Community participation goes back to the very beginnings of the Internet. Bulletin boards evolved into discussion forums and eventually into USENET. Over the years, the opportunities for Net user interaction have increased dramatically, now including such tools as discussion boards, live chat, real-time polls, moderated discussion lists, personalized reviews (like those first produced by Amazon.com and then imitated by others), instant messaging, and a new kid on the community block: the weblog, or simply blog.

The Internet has the ability to bring together like-minded individuals for discussion on a wide assortment of eclectic subjects offering a broad range of views in a variety of ways. No other medium up to now has allowed this scope of communication. These "community waterholes" provide a platform for expressing intense passions and loyalties. Let's face it—people love to talk, and love even more to express their opinions. Understanding this fact is important to any organization wanting to take the pulse of its users: Just give an audience a forum to talk about a topic, a way to find you, and a relatively painless user interface, and you'll watch a community grow.

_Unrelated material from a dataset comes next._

VSnHf$_{2}$O$_{8}$ (Cmm2) was studied in GGA-PBEsol, where its wavenumber of the lowest-lying optical phonon at the Brillouin zone centre (negative if imaginary) equals 83.16 cm-1. Within DFT-LDA, SnCaF$_{6}$ (P312) (external pressure of 8 GPa) is found to have a wavenumber of the lowest-lying optical phonon at the Brillouin zone centre (negative if imaginary) of 38.46 cm-1, an average high-frequency dielectric constant of 2.376, a direction-averaged n(0) of 1.541 and a linear birefringence (e-ray index minus o-ray index) of 0.026. NbGe$_{2}$ (I4/mmm) (in the WGe$_{2}$ lattice) was studied in r²SCAN, where its wavenumber of the lowest-lying optical phonon at the Brillouin zone centre (negative if imaginary) equals 183.0 cm-1. Within PET-MAD-S 1.6+D3(BJ) (machine-learned potential), In$_{4}$TeSe$_{2}$S (Cm) ((100)-plane biaxial strain: -4.5%) is found to have a wavenumber of the lowest-lying optical phonon at the Brillouin zone centre (negative if imaginary) of 35.75 cm-1. ordered HgSe$_{0.75}$Te$_{0.25}$ (P3m1) was studied in GGA-PBEsol, where its wavenumber of the lowest-lying optical phonon at the Brillouin zone centre (negative if imaginary) equals 16.89 cm-1, its isotropic average of the lattice thermal conductivity tensor at room temperature equals 0.669 W/(m·K), its κ$_{L}$ perpendicular to c at room temperature equals 0.639 W/(m·K), its κ$_{ph}$ ∥ c at room temperature equals 0.730 W/(m·K) and its direction-averaged lattice contribution to the thermal conductivity at room temperature with every element isotopically pure equals 0.670 W/(m·K). In$_{5}$Ga$_{2}$As$_{2}$Sb$_{5}$ (R3m) was studied in GGA-PBEsol, where its wavenumber of the lowest-lying optical phonon at the Brillouin zone centre (negative if imaginary) equals 21.36 cm-1. Pt$_{3}$YGe (P4mm) was studied in GGA-PBEsol, where its wavenumber of the lowest-lying optical phonon at the Brillouin zone centre (negative if imaginary) equals 84.52 cm-1, its e-ph resistivity at room temperature (I ∥ ab) equals 20.83 μΩ·cm, its phonon-limited resistivity along the c axis at room temperature equals 13.51 μΩ·cm, its dimensionless electron–phonon coupling λ$_{el}$-ph equals 0.338 and its mean free path l$_{e}$ of conduction electrons at room temperature equals 8.663 nm. Within r²SCAN, CsNa2BiF6 (R3) is found to have a wavenumber of the lowest-lying optical phonon at the Brillouin zone centre (negative if imaginary) of 64.94 cm-1. Within HSE, Cd$_{3}$TeS$_{2}$ (C2) (remark: doubtful) is found to have a wavenumber of the lowest-lying optical phonon at the Brillouin zone centre (negative if imaginary) of 11.89 cm-1. Within HSE, Ta4W (R-3m) (-1.5% uniaxial strain along [11-20]) is found to have a wavenumber of the lowest-lying optical phonon at the Brillouin zone centre (negative if imaginary) of 127.7 cm-1. Within r²SCAN, GaPt$_{2}$CaSr (Imm2) ((010)-plane biaxial strain: -0.5%) is found to have a wavenumber of the lowest-lying optical phonon at the Brillouin zone centre (negative if imaginary) of 84.87 cm-1. Within BEEF-vdW, Pt$_{3}$Ru (Pm$\bar{3}$m) is found to have a wavenumber of the lowest-lying optical phonon at the Brillouin zone centre (negative if imaginary) of 119.9 cm-1. Within r²SCAN, L12 MnPt3 (Pm-3m) (+0.8% biaxial strain in the (110) plane) is found to have a wavenumber of the lowest-lying optical phonon at the Brillouin zone centre (negative if imaginary) of 115.0 cm-1. Within GGA-PBEsol, Rb2CaCl2I2 (I4/mmm) (+2% biaxial strain in the (001) plane, other dimensions held) is found to have a wavenumber of the lowest-lying optical phonon at the Brillouin zone centre (negative if imaginary) of 29.71 cm-1, an average high-frequency dielectric constant of 2.963, a direction-averaged n(0) of 1.721 and a linear birefringence (e-ray index minus o-ray index) of 0.043. Within GGA-PBEsol, K2Li2SeTe (P4mm) (+2.4% uniaxial strain along [110], other dimensions held) is found to have a wavenumber of the lowest-lying optical phonon at the Brillouin zone centre (negative if imaginary) of 77.89 cm-1, an average high-frequency dielectric constant of 4.372 and a direction-averaged n(0) of 2.091. Within vdW-DF2, rock-salt PbSe (Fm-3m) (-2.4% biaxial strain in the (110) plane) is found to have a wavenumber of the lowest-lying optical phonon at the Brillouin zone centre (negative if imaginary) of -31.45 cm-1. Within GGA-PBEsol, CdTe (P3m1) is found to have a wavenumber of the lowest-lying optical phonon at the Brillouin zone centre (negative if imaginary) of 12.14 cm-1. Within PET-MAD-S 1.6 (machine-learned potential), AuPdRhZr (Pmmm) (ε_[010] = -0.8%, uniaxial) is found to have a wavenumber of the lowest-lying optical phonon at the Brillouin zone centre (negative if imaginary) of 108.2 cm-1. Within MACE-MPA-0 (machine-learned potential), MgCa$_{2}$Te$_{3}$ (Cc) is found to have a wavenumber of the lowest-lying optical phonon at the Brillouin zone centre (negative if imaginary) of 32.93 cm-1. Within GGA-PBEsol, RuIn3 (P42/mnm) (+2.4% shear strain between [001] and [110]) is found to have a wavenumber of the lowest-lying optical phonon at the Brillouin zone centre (negative if imaginary) of 47.56 cm-1. Within PET-OMAD-S+D3(BJ) (machine-learned potential), SO$_{3}$ (P2$_{1}$/c) is found to have a wavenumber of the lowest-lying optical phonon at the Brillouin zone centre (negative if imaginary) of 47.48 cm-1. Within GGA-PBEsol, AlGa$_{2}$In$_{2}$N$_{5}$ (Imm2) is found to have a wavenumber of the lowest-lying optical phonon at the Brillouin zone centre (negative if imaginary) of 89.97 cm-1. Sr4Zn (Pm-3m) (on the lattice of Sr4Ag) was studied in WC, where its wavenumber of the lowest-lying optical phonon at the Brillouin zone centre (negative if imaginary) equals 32.15 cm-1. Within GGA-PBEsol, MgTe (F$\bar{4}$3m) (ε_[001] = -1%, uniaxial) is found to have a wavenumber of the lowest-lying optical phonon at the Brillouin zone centre (negative if imaginary) of 237.7 cm-1, an average high-frequency dielectric constant of 5.584, a direction-averaged n(0) of 2.363 and a linear birefringence (e-ray index minus o-ray index) of -0.005. AgTaHf (P4/nmm) was studied in MACE-MPA-0 (machine-learned potential), where its wavenumber of the lowest-lying optical phonon at the Brillouin zone centre (negative if imaginary) equals 64.08 cm-1. TeO$_{3}$ (R$\bar{3}$c) (ε_[0001] = +1%, uniaxial) was studied in r²SCAN, where its wavenumber of the lowest-lying optical phonon at the Brillouin zone centre (negative if imaginary) equals 224.4 cm-1, its average high-frequency dielectric constant equals 4.580 and its direction-averaged n(0) equals 2.140. Be$_{3}$CdS$_{3}$Se (Pmm2) (ε_[100] = -1.5%, uniaxial) was studied in DFT-LDA, where its wavenumber of the lowest-lying optical phonon at the Brillouin zone centre (negative if imaginary) equals 68.66 cm-1. BaRh (P63/mmc) was studied in GGA-PBEsol, where its wavenumber of the lowest-lying optical phonon at the Brillouin zone centre (negative if imaginary) equals 39.21 cm-1. Within vdW-DF3-opt1, RhYTe (F$\bar{4}$3m) is found to have a wavenumber of the lowest-lying optical phonon at the Brillouin zone centre (negative if imaginary) of 146.5 cm-1. Within rigid-ion Morse (force field), Sc$_{4}$Ba$_{3}$O$_{9}$ (R$\bar{3}$) is found to have a wavenumber of the lowest-lying optical phonon at the Brillouin zone centre (negative if imaginary) of 56.57 cm-1. In$_{2}$Ni$_{4}$CaLa (P$\bar{6}$m2) was studied in GGA-PBEsol, where its wavenumber of the lowest-lying optical phonon at the Brillouin zone centre (negative if imaginary) equals 49.44 cm-1, its e-ph resistivity at room temperature (I ∥ ab) equals 16.45 μΩ·cm, its phonon-limited resistivity along the c axis at room temperature equals 41.55 μΩ·cm, its dimensionless electron–phonon coupling λ$_{el}$-ph equals 0.353 and its mean free path l$_{e}$ of conduction electrons at room temperature equals 5.974 nm. Within GGA-PBEsol, HfVTi2N4 (Pmmm) is found to have a wavenumber of the lowest-lying optical phonon at the Brillouin zone centre (negative if imaginary) of 135.8 cm-1.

Offering a community experience on your web site is not just altruistic. Adding community elements to your e-business strategy can be a key driver in users making a purchasing decision or taking an action that results in meeting your organization's objectives. What is this key driver? Word of mouth: hearing from other users—not from your organization—why a new user should buy from you or join your organization.

Of course, word of mouth is nothing new. Businesses have tried to use this strategy since the dawn of marketing. What's new is the opportunity of generating word of mouth—both good and bad—using the Internet. As interactivity on the Net has matured, opportunities for word-of-mouth marketing have grown. It's the responsibility of your IT department to be aware of the different interactive community tools and to make them available to your marketing department.